Date published: 2020-10-29 | Category: Transport, Environment


graphic of consultation

More than 1600 residents have responded to Bath & North East Somerset Council’s consultation on its ambitious proposals for liveable neighbourhoods.

Liveable neighbourhoods are an important part of the council’s plan to tackle the climate and ecological emergencies and to improve the health and wellbeing of residents.

Through a range of measures, such as vehicle restrictions and traffic calming, the dominance of vehicles - particularly through traffic - in residential areas is reduced and people are encouraged to walk or cycle. Vehicle access is, however, maintained to homes and businesses and residential parking prioritised.

Over the past two months the council has asked residents for their views on its strategies for low traffic neighbourhoods, residents parking schemes and on-street electric vehicle charging which would form the basis of liveable neighbourhoods.

Councillor Joanna Wright, joint cabinet member for Transport Services, said: “We’ve had a big response and I’d like to thank everyone who has taken part in this really important consultation.

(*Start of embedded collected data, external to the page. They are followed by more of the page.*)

Computed values

- gaseous Ga(C5Me5)Me2, name: dimethyl(pentamethylcyclopentadienyl)gallium: ωB97X-D3(BJ) ZPE 8.026 eV
- amorphous Si3N4 with 4.3 NH2 and 4.3 NH per 100 Å² of surface, reaction N-H* + RuCpEt(CO)2 → N-Ru(C5H5)(CO)2* + C2H6 (RuCpEt(CO)2 = dicarbonyl(cyclopentadienyl)(ethyl)ruthenium), 1.16 nm² slab cell, gas phase at 10 Pa: transition-state theory on optB88-vdW//r2SCAN+rVV10 (remark: r2SCAN+rVV10 missed its lab check on sticking probabilities; its edge-sharing tetrahedra may be unusually reactive; one patch of a glass that a learned potential made; the slab has a lower form; with estimated vibrations) log k (base 10, k in s⁻¹) for the surface reaction from the adsorbed state at 250 °C -8.3
- *CH3N(C)CH2CH2N(CH2)CH3 → *CH3N(C)CH2CH2N(CH)CH3 + *H on the Al/Ni-terminated NiAl(110) facet: RPBE//rev-vdW-DF2 (remark: not checked against measurements) Δ_rE for separately adsorbed species 0.31 eV
- amorphous Ga2O3, O atom (bonded to 3 Ga at 1.82 to 1.91 Å), defect-free, quenched sample 3: r2SCAN with semicore states (remark: such values missed their lab check; a learned potential made the glass) oxygen-17 quadrupolar coupling C_Q 3.79 MHz
- third transition state in the aqueous oxidation of the Ge-Si bond of Ge(SiH3)2(OH)-SiH3 (a cluster model of SiGe) by H2O2, 3 further explicit waters, etchant at 1 mol/L, multistep oxidation; at this point: Ge-O forms, O-O breaks and 2 H transfers: ωB97M-V/SMD//B3LYP-D4 Wiberg bond order between the central Ge and the leaving Si 0.20, IAO net charge q(Ge) of the central atom 0.08 e, IAO charge on the leaving Si 0.92 e, Ge-O Wiberg bond order (forming bond) 0.18
- N on O's site in amorphous Ga-Zn oxide (Ga:Zn = 1:5), at an O site originally bonded to Ga at 1.81 Å, Zn at 1.86 Å, Zn at 1.92 Å: DFT (r2SCAN) (remark: a learned potential made the glass; not checked against measurements, and a related check on crystals missed; one site in one model) energy change on filling the oxygen vacancy from ½N2 (charge 0 before and -1 after, Fermi level at the conduction band edge, negative if favourable) 0.66 eV, energy change on filling the oxygen vacancy from ½N2 (charge +2 before and -1 after, Fermi level at the conduction band edge, negative if favourable) 1.09 eV
- interstitial O in a-InGaZnO4 cooled at a rate of 3 K ps⁻¹, at a site where it rests at charge 0 as a peroxide ion, with O bonded to Ga at 2.06 Å, In at 2.37 Å, In at 2.44 Å, and O bonded to Ga at 1.86 Å, In at 2.44 Å, Fermi level at the conduction band minimum, against ½O2: hybrid DFT (HSE06) (remark: a learned potential made the glass; not checked against measurements, and a related check on crystals missed; one site in one model; includes a lasting rearrangement of the glass) charged-state formation energy (q = 0) 0.80 eV
- aqueous cleavage of the Si-O bond of SiH-O at a corner of the cage Si4O6, whose other corners bear H (a cluster model of hydrogen silsesquioxane) by HF with H3O⁺, with 3 extra water molecules treated explicitly, 1 mol L⁻¹ preassembled etchant, via an associative pathway: ωB97M-V/C-PCM//B3LYP-D4 (remark: this method missed its lab check; in ωB97M-V/SMD it lies below a neighboring minimum, so is no barrier from that side) G_rel of the second TS (Si–O bond rupture with 2 H transfers, 25 °C, isolated reactants = 0) 44.6 kJ mol⁻¹
- gas-phase reaction GeEt4 + H2S → GeEt3(SH) + C2H6: ωB97M-V//PBE0-D3(BJ) (remark: not checked against measurements) reaction enthalpy change, ΔH_rxn (298 K) -72.5 kJ mol⁻¹, ΔG (298 K, 1 bar) -76 kJ mol⁻¹, ΔG (500 K, 1 bar) -79 kJ mol⁻¹, ΔG (700 K, 1 bar) -82 kJ mol⁻¹
- the gas-phase dissociation TeHCl⁺ → TeH⁺ + Cl: ωB97M-V//ωB97X-D3(BJ) (remark: not checked against measurements) ΔE_diss(0 K) 2.62 eV
- NH3 attack on an Al(OH)2(H2O)-NHAl(OH)2(H2O) cluster representing AlN with Al–N bond rupture in aqueous medium, 3 additional explicit water molecules, 1 M etchant, pathway in which the metal first binds the incoming group: r2SCAN-D4/SMD//B3LYP-D4 (remark: this method missed its lab check; the change with temperature is unreliable; the metal has fewer neighbors than in many solids, so may react far more easily than its film; the metal may hold too few waters; ωB97M-V's barriers on metals are below measured ones; forms with a further bridge, which can be much lower, were left out) log10 of the pseudo-first-order Eyring rate constant per bond in s⁻¹ at 80 °C and 1 mol/L etchant 3.4
- clean molybdenum (110) surface, triethylaluminium adsorbed on a full inhibitor layer of aniline (bound by aniline → C6H6N* + ½ H2; 2.6 per nm²), cell footprint 1.54 nm²: r2SCAN+rVV10 (remark: not checked against measurements) molecular adsorption energy (negative if bound) -1.13 eV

These are transformational proposals which we are committed to developing with local communities, so we’ll consider all responses very carefully and take people’s views on board before we make a final decision later this year.

“If we are to improve air quality and meet our climate emergency targets by 2030, we need to create better conditions for walking and cycling so people rely less on their cars. Liveable neighbourhoods will help us to not only achieve this, but also to support local businesses by improving our community spaces and creating lively residential areas where community pride is fostered.”  

Liveable neighbourhoods usually group residential streets together across a 1km2 area around key amenities, such as schools, shops and surgeries, and bordered by a main road. To reduce through traffic and rat-running, a range of vehicle restrictions can be used from modal filters such as bollards and attractive planters to one-way streets, traffic calming, speed restrictions and residents parking schemes to reduce commuter parking.

The measures are not designed to force people out of their cars, but to create the right conditions for people to make different transport choices which is why its proposals include plans to improve on-street electric vehicle charging.  It is hoped this will encourage the uptake of electric vehicles where there is limited off-street parking, and where public charge points are required for residents wishing to swap to cleaner, ultra-low emission vehicles.

Responses to the public consultation will now be considered and a final report prepared which will go before cabinet in December. If approved, once the project is launched, communities will be able to put forward a request for the introduction of a liveable neighbourhood in their area.